Ramjas protests, Gurmehar’s posts: Hey, celebs and netas, leave them kids alone
Many politicians and celebrities have commented on the incidents of violence in DU’s Ramjas College and the FB posts of Gurmehar Kaur, the daughter of an Indian Army soldier who died in anti-militancy ops inJ-K in 1999.
Let’s sift fact from fiction.
The Delhi University students who marched peacefully, singing ‘Hum honge kamyaab, ek din’ and chanting ‘azaadi’ from fear and violence are not ‘anti-national.’ Nor are they ‘pawns’ as was alleged about 20-year-old Gurmehar Kaur who dared to say, “I am a student. I am not afraid of the ABVP.”
I’ve spoken with several students who are crystal clear about why they are on the streets. For them, it is not Left versus Right. It’s about right versus wrong. It is about the fundamental right to debate and dissent -- minus violence, minus intimidation and minus the threat of misogyny that saw Kaur exit.
They point you to where it all started: at the seminar room in Delhi’s Ramjas College where stones and chairs were hurled by the ABVP at unsuspecting students and teachers because they wanted to discuss ‘cultures of protest.’
‘The Ramjas college union did not want Umar Khalid to speak,’ is the reason the ABVP is citing for disrupting the seminar but what they do not tell us is that the union comprises members of the ABVP. Instead of articulating their views, the RSS affiliate did what it does best: flex its muscle, smug in the knowledge that it would be protected by its parent organisation. It didn’t matter that Khalid, a Kashmiri student from JNU, has not been charge-sheeted for ‘sedition’ in over a year.
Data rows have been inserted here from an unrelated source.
Computed values

| Compound | Space group | System | Functional | Remark | Result | experiment |
|---|---|---|---|---|---|---|
| fcc Ag | - | neutral vacancy, supercell size: 27 atoms, reference: pure elements | EAM (force field) | - | formation energy 1.13 eV | Ag (fcc, Fm-3m): vacancy formation energy 1.1 eV |
| monoclinic Cr3Se4 | - | - | DFT-PBE | - | total magnetic moment per atom 1.43 μ_B/atom | - |
| HfZrC2 | R-3m | - | DFT-PBE | - | E_form -0.97 eV per atom | - |
| orthorhombic Hf2Ti2NbN5 | No. 44 | neutral hafnium on the niobium site, supercell of 50 atoms | DFT-PBEsol | - | N(E) within ~0.4 eV of EF 0.398 states/eV per atom | - |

Many from the ruling political firmament, including minister of state for home Kiren Rijiju, immediately jumped into the fray. Instead of offering to provide protection to the young Gurmehar Kaur for the rape and death threats – which fall under the purview of his ministry – he chose to ask her who had ‘polluted’ her mind. Why, because she had, in an earlier post on social media, held a placard that read, “Pakistan did not kill my father. War killed him.”
If Rijiju had done his homework, he would have seen that the young girl, struggling to come to terms with her father’s death, had sequentially said, “When I was six years old, I tried to stab a lady in a burkha. Because for some strange reason I thought she was responsible for my father’s death. My mother held me back and made me understand…Pakistan did not kill my father. War killed him.’’
For Rijiju and many of his ilk, ‘Pakistan’ is a word that is often flung as an expletive, as is ‘anti-national.’ Or ‘pseudo-secularist’ and ‘liberal.’
Pursuing peace with Pakistan is a tricky affair but Rijiju would do well to remember that Prime Minister Narendra Modi was feted – both in India and Pakistan – when he made a surprise halt in Lahore to wish his counterpart Nawaz Sharif on his birthday. Of course, Rijiju would not have posed any questions on that visit.
Young students are fair game, or so our netas and celebs think. So many of them thought nothing of wading in. Batsman Virendra Sehwag mocked. Actor Randeep Hooda chuckled. A wrestler invoked Osama bin Laden and a Member of Parliament even roped in underworld don and global terrorist Dawood Ibrahim. Rijiju didn’t let go. A day later, he actually went to the extent of telling Kaur – her father died in militant action in Kashmir – that her ‘father’s soul must be weeping to see daughter misguided.’
The media went a long distance to point to the fact that Kaur’s father was a ‘martyr’ but frankly that doesn’t matter and she didn’t call attention to the fact, either. What matters is that she stood up and said she wasn’t afraid of the ABVP. What matters too is that thousands of DU students marched peacefully, singing, ‘hum honge kamyaab, ek din…’
The students are the real winners. Unafraid. Unbending. They’ve held the mirror up for those willing to look into it. They are happy being left alone. They neither need the vile from the Rijijus nor the support of the Left politicians and other leaders who are trying to hitch their wagons onto their protest march.